(WHAT IS REQUIRED):
Decide whether each statement agrees with the text that follows on the blended TEFL course in Toulouse: (a) the online part of the course is done over 11 weeks; (b) the course requires six observed classroom lessons; (c) students have six months to finish their teaching practice. For each, answer yes or no and quote the deciding words of the text.

** EXCERPT TO READ follows **

*** This course is being updated and we are currently not accepting new applications. Contact us for more information***
What’s the online and in-class blended TEFL Toulouse course?
You do the TEFL course online at home over 11 weeks (so about 2 hours a day), and then come to us for 4 observed classroom lessons at your convenience. Extra observed teaching practice (eg a 5th and 6th lesson) is available for those who need it.
You have 3 months to do all your teaching practice so it’s very flexible for those who live far from Toulouse.
Who is the online blended TEFL course for?
Many of you simply do not have the time available to attend our onsite TEFL course in Toulouse, from 9 am to 630pm Monday to Friday for 4 weeks, due to family or work commitments. If this is you, the online and in-class blended TEFL course is perfect. Obviously you still need an internet connection, a minimum of about 13 hours a week, fairly good typing skills and some peace and quiet.
It may also suit you if you simply prefer an easier pace – the usual 4 week TEFL is intensive, after all.

** End of EXCERPT TO READ **
** ENTRIES SUPPLIED follows **

Ca2AgAuP2 (C2/m)
functional: PET-MAD-S 1.6 (machine-learned potential)
GH: 37.68 GPa
aggregate Young's modulus Y (VRH): 95.40 GPa
ω_max(Γ) of the simulation cell: 310.3 cm⁻¹
ΔH_mix relative to CaAuP (P63/mmc) and CaAgP (P63/mmc): 4.069 meV atom⁻¹
Poisson's ratio from the Hill-averaged bulk and shear moduli: 0.266
longitudinal wave velocity of the polycrystalline aggregate: 4.462 km s⁻¹

ZrOTe (P4/nmm)
functional: PET-OMAD-S (machine-learned potential)
K0: 51 GPa

yttrium lead carbide (Y3PbC) (#221)
functional: DFT-PBEsol
a-axis lattice constant: 4.856 Å
ρ: 7.045 g/cm3
mean NN distance: 2.629 Å

Cs-K-In-Pb compound CsKIn2Pb2 (#99), +3.38% shear deformation between [100] and [001]
functional: MACE-MPA-0 (machine-learned potential)
energy relative to the unstrained structure: 0.876 meV atom⁻¹
τ_shear: 0.211 GPa

orthorhombic SrCuO2, pressure: 7.5 GPa
functional: PBEsol+DMFT
computed band-gap energy: 1.46 eV
measured: SrCuO2 (Cmcm): optical gap 1.42 eV (roughly, for light polarised along the Cu–O chains, at 300 K, by optical absorption and photoreflectance, on a single crystal)

magnesium cadmium zinc oxide (Mg2CdZnO4) (#8), biaxial ε∥ = +0.5%, (001) plane
functional: DFT-r2SCAN
longest Cd bond length in the first coordination shell: 2.182 Å
εzz (z normal to the (001) plane): -0.547 %

calcium tungstate (#88), pressure: 6 GPa
functional: DFT-HSE06
computed band-gap energy: 5.79 eV

LiLa2TaS4O2 (#1)
functional: DFT-r2SCAN
remark: without LO-TO splitting
highest optical phonon frequency at Γ: 665 cm⁻¹

CuAsSe (#164)
functional: DFT-r2SCAN
lowest zone-center optical phonon frequency (negative if imaginary): 50.61 cm⁻¹

Ni7Au (Fm-3m)
functional: PBEsol+SOC
magnetic moment per atom: 0.49 μB/atom

hafnium zirconium gallium nitride (Hf5ZrGa2N2) (#38)
functional: DFT-PBEsol
N(E) within ~0.2 eV of EF: 0.499 states/eV per atom
GH: 102.5 GPa
aggregate Young's modulus Y (VRH): 255.4 GPa
Poisson's ratio from the Hill-averaged bulk and shear moduli: 0.246
longitudinal wave velocity of the polycrystalline aggregate: 5.068 km s⁻¹
transverse elastic wave velocity in the polycrystal: 2.942 km s⁻¹

potassium silver magnesium sulfide (KAgMgS2) (#13)
functional: AM05
CBM effective mass: 0.46 m0

Rb3TeF (#221)
functional: DFT-HSE06
computed band-gap energy: 2.97 eV

L12 CrPd3, +6.75% shear deformation between [110] and [001]
functional: BLYP
remark: not the ground state
N(E) within ~0.2 eV of EF: 1.560 states/eV per atom
mean magnitude of the group velocity on the Fermi surface: 2.392 10⁵ m/s
near-EF spin polarization: 50.26 %
max. atomic spin moment ms: 3.121 μ_B
energy relative to the unstrained structure: 14.37 meV atom⁻¹
τ_shear: 4.301 GPa

Sr2InO4 (I4/mmm)
functional: WC
remark: without LO-TO splitting
highest optical phonon frequency at Γ: 686 cm⁻¹

SrGaB2O6 (#148), +1% biaxial (0001) strain at constant perpendicular cell length
functional: PET-OMat-S (machine-learned potential)
lowest zone-center optical phonon frequency (negative if imaginary): 105.2 cm⁻¹

B5Bi2As2Sb (R3m), +1% biaxial strain in the (0001) plane
functional: DFT-PBEsol
lowest zone-center optical phonon frequency (negative if imaginary): 49.75 cm⁻¹

sodium mercury sulfide (Na2HgS2) (#139)
functional: DFT-PBEsol
remark: without LO-TO splitting
highest optical phonon frequency at Γ: 372 cm⁻¹

Nb-Mo-Pt-Al compound Nb3Mo3PtAl (#25)
functional: DFT-HSE06
N(E) within ~0.2 eV of EF: 0.770 states/eV per atom

GaAlB3N5 (R3m), +1.5% biaxial strain in the (0001) plane, other dimensions held
functional: DFT-r2SCAN
mean NN distance: 1.630 Å
shortest Al–neighbor distance in the first coordination shell: 1.802 Å
longest Al bond length in the first coordination shell: 1.881 Å

MoIrGeSi (#65)
functional: PBEsol+DMFT
maximum long-time d-shell magnetic moment in the paramagnetic phase: 0.119 μ_B
largest equal-time local magnetic moment of any d shell: 1.720 μ_B
m*/m_band: 1.075

epsilon-Ag3Sn, uniaxially strained by +0.75% along [010]
functional: HISS
computed band-gap energy: 0.00 eV
measured: unstrained Ag3Sn (Pmmn): band gap 0 eV (a metal, no gap)

WNbCSi (#25)
functional: DFT-r2SCAN
ρ: 9.665 g/cm3
mean NN distance: 2.311 Å
a-axis lattice constant: 2.854 Å
b lattice parameter: 2.892 Å
c lattice constant: 6.596 Å
average distance from the Nb site to its 2 nearest neighbors: 2.256 Å

lanthanum zirconate (#12)
functional: AM05
formation enthalpy: -3.45 eV/atom
measured: La2Zr2O7 (Fd-3m): formation enthalpy -4102 kJ/mol (powder, 298 K, high-temperature oxide melt drop solution calorimetry)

Computed values

r2SCAN+rVV10 shifted to the HSE06 gap predicts that BaOsO4I (C2/m, No. 12) has a b-axis refractive index at 589 nm of 2.24, a refractive index for 589 nm light polarised parallel to the a-axis of 2.28 and a refractive index along c* at a wavelength of 589 nm of 2.72.
r2SCAN+U+rVV10 shifted to the HSE06 gap gives Rb2KWCl8 (P-1) a n(589 nm) at 30° from c of 1.82, an index of refraction at 589 nm along a principal axis tilted 40° from a of 1.88 and a real part of the refractive index at 589 nm with the electric field 19° off the b axis of 1.95.
r2SCAN shifted to the HSE06 gap gives Ag2PdF4 (P2_1/c, No. 14) an index of refraction at 589 nm along a principal axis tilted 9° from a of 1.90, a b-axis refractive index at 589 nm of 1.98 and a refractive index n for 589 nm light polarised almost normal to the a–b plane of 2.06.
r2SCAN+U shifted to the HSE06 gap gives Ba8CoTi3Si8O32 (P4) a refractive index for 589 nm light polarised normal to the c axis of 1.79 and a n_c(589 nm) of 1.85.
r2SCAN+rVV10 shifted to the HSE06 gap predicts that Ca2PoI2 (P-3m1, No. 164) has a refractive index for 589 nm light polarised normal to the c axis of 2.33 and a n_c(589 nm) of 2.27.
r2SCAN shifted to the HSE06 gap predicts that BaHg2F8 (C2, No. 5) has a refractive index n for 589 nm light polarised almost normal to the a–b plane of 1.68, a b-axis refractive index at 589 nm of 2.01 and an index of refraction at 589 nm along a principal axis tilted 4° from a of 2.36.
r2SCAN shifted to the HSE06 gap predicts that alpha-zinc silicate has a refractive index for 589 nm light polarised normal to the c axis of 1.68 and a n_c(589 nm) of 1.70. Experiment gives Zn2SiO4 (R-3) a refractive index of 1.694 (willemite, at 589 nm, in the basal plane) and a refractive index of 1.719 (powder, at 589 nm, along c, grain immersion in white light).
r2SCAN+rVV10 shifted to the HSE06 gap predicts that C10H26O6P2Sn (P-1, No. 2) has an index of refraction at 589 nm along a principal axis tilted 51° from a of 1.58, a n(589 nm) at 40° from c of 1.60 and a n(589 nm) at 50° from c of 1.63.
r2SCAN+rVV10 shifted to the HSE06 gap gives RbDyGeBr6 (P312, No. 149) a refractive index for 589 nm light polarised normal to the c axis of 2.00 and a n_c(589 nm) of 1.95.
r2SCAN+rVV10 shifted to the HSE06 gap predicts that C2O2Cl4 (P2_1/c, No. 14) has a n(589 nm) at 15° from c of 1.64, a b-axis refractive index at 589 nm of 1.69 and an index of refraction at 589 nm along a principal axis tilted 38° from a of 1.73.
r2SCAN shifted to the HSE06 gap gives BiAuO2 (R-3m, No. 166) a refractive index for 589 nm light polarised normal to the c axis of 2.63 and a n_c(589 nm) of 2.41.
r2SCAN+rVV10 shifted to the HSE06 gap predicts that C7H6Cl2N2S (P-1, No. 2) has a real part of the refractive index at 589 nm with the electric field 47° off the b axis of 1.67, a real part of the refractive index at 589 nm with the electric field 43° off the b axis of 1.91 and a n(589 nm) at 33° from c of 2.13.
r2SCAN+U+rVV10 shifted to the HSE06 gap predicts that TlCu2MnCl8 (P-1, No. 2) has an index of refraction at 589 nm along a principal axis tilted 26° from a of 1.94, a real part of the refractive index at 589 nm with the electric field 28° off the b axis of 2.30 and a n(589 nm) at 58° from c of 2.49.
r2SCAN+rVV10 shifted to the HSE06 gap predicts that C12H9MnO3S (P2_1/m, No. 11) has an index of refraction at 589 nm along a principal axis tilted 29° from a of 1.86, a n(589 nm) at 22° from c of 2.04 and a b-axis refractive index at 589 nm of 2.14.
r2SCAN+rVV10 shifted to the HSE06 gap gives RaPb2Br6 (P-31m, No. 162) a refractive index for 589 nm light polarised normal to the c axis of 2.05 and a n_c(589 nm) of 2.04.
r2SCAN+U shifted to the HSE06 gap predicts that ZnNi2WO6 (R3) has a refractive index for 589 nm light polarised normal to the c axis of 2.32 and a n_c(589 nm) of 2.24.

** End of ENTRIES SUPPLIED **

(RESPONSE TO THIS EXERCISE):
(a) Yes: "You do the TEFL course online at home over 11 weeks"
(b) No: "then come to us for 4 observed classroom lessons at your convenience"
(c) No: "You have 3 months to do all your teaching practice"